There is no secret sauce, working with the right planner gets you to focus on what is important to you, and pairing that with investments that accomplish that goal. For most, the stock market is a marriage of two key ideas, liquidity and return and that’s why people use it. But a good investment is something that predictably meets your needs.
So here are a few key concepts to familiarize yourself with early, which will make the rest of investing easier.
Diversity – finding a balance of different asset classes, market caps, currency foundations, economic indicators is important to greeting a healthy return. It means that while some parts of the market are selling off, you own the parts that are doing well. It means that as broader economic conditions change, you already own the benefactor of that change. Diversification comes with lower returns in any given year, but greater returns over time.
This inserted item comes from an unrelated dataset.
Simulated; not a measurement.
{"formula": "EuPdSi", "space_group": "P2_13", "property": "Bader charges", "method": {"name": "r²SCAN, with Bader's analysis of the density", "program": "our DFT code", "known_error": "In our tests on over 100 crystals, our DFT code's and VASP's mean charges of an element differed by 0.01 e in the median, and by about 0.3 e at most, in perchlorates, where our DFT code's match a calculation with all the electrons."}, "notes": ["A Bader charge is not an oxidation state: in a salt it's usually smaller, and in an alloy it also counts how the atoms share the space.", "Our own script averages the atoms' charges, and gives any maximum of the density on a bond between two like atoms of a non-metal or metalloid to those atoms.", "Electrons between the atoms, as in an electride, count as an atom's unless the density has a maximum there.", "The remaining notes are on the crystal's structure and ground state.", "r²SCAN puts Eu's filled 4f levels too high, which narrows the gap of a compound of divalent Eu or closes it, and its volume can be 5% too small.", "r²SCAN can choose the wrong magnetic order in a metal."], "caution": "The crystal's structure or ground state is in some doubt; see the notes after the results.", "structure": {"cell": {"a": 6.425}, "sites": [["Eu", "4a", 0.1241, 0.1241, 0.1241], ["Pd", "4a", 0.4135, 0.4135, 0.4135], ["Si", "4a", 0.8313, 0.8313, 0.8313]], "relaxed_in": "r²SCAN", "starting_structure": "a calculated one from the Materials Project"}, "values": {"mean_charges_e": {"Eu": 1.35, "Pd": -1.43, "Si": 0.08}, "mean_basin_volumes_Å3": {"Eu": 21.1, "Pd": 25.9, "Si": 19.3}}, "ground_state": {"method": "r²SCAN", "program": "our DFT code", "energy_above_hull_meV_per_atom": 0, "magnetic_order": "ferromagnetic", "kind_of_order_is_decided_in_this_method": false}, "notes_on_the_results": {"notes": ["The remaining notes are on the crystal's structure and ground state.", "The magnetic order is undecided, since the lowest states are too close to rank with confidence."]}, "run_times": {"this_property": ["Our DFT code, r²SCAN single point with Bader charges (12 atoms, 432 k-points, spin-polarised): 42 s on 16 vCPUs (AMD EPYC)."]}}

Allocation – most of your returns can be predicted by your asset allocation. Simply put the more equities you have, the higher your returns will be, this will also come with volatility. Find an allocation that meets your needs and stick with it. Those that do, will generally outperform their stock-picking peers.
Cash Flow – this is why we invest, predictable inbound cash from investments solves a lot of problems for people. A source of income that doesn’t rely on the hours you commit is a fantastic asset to own. Know how much money the company will make per dollar you spend to buy it (this is P/E and P/S numbers) then know how much is headed your way in the form of a dividend and buyback (dividend coverage ratio).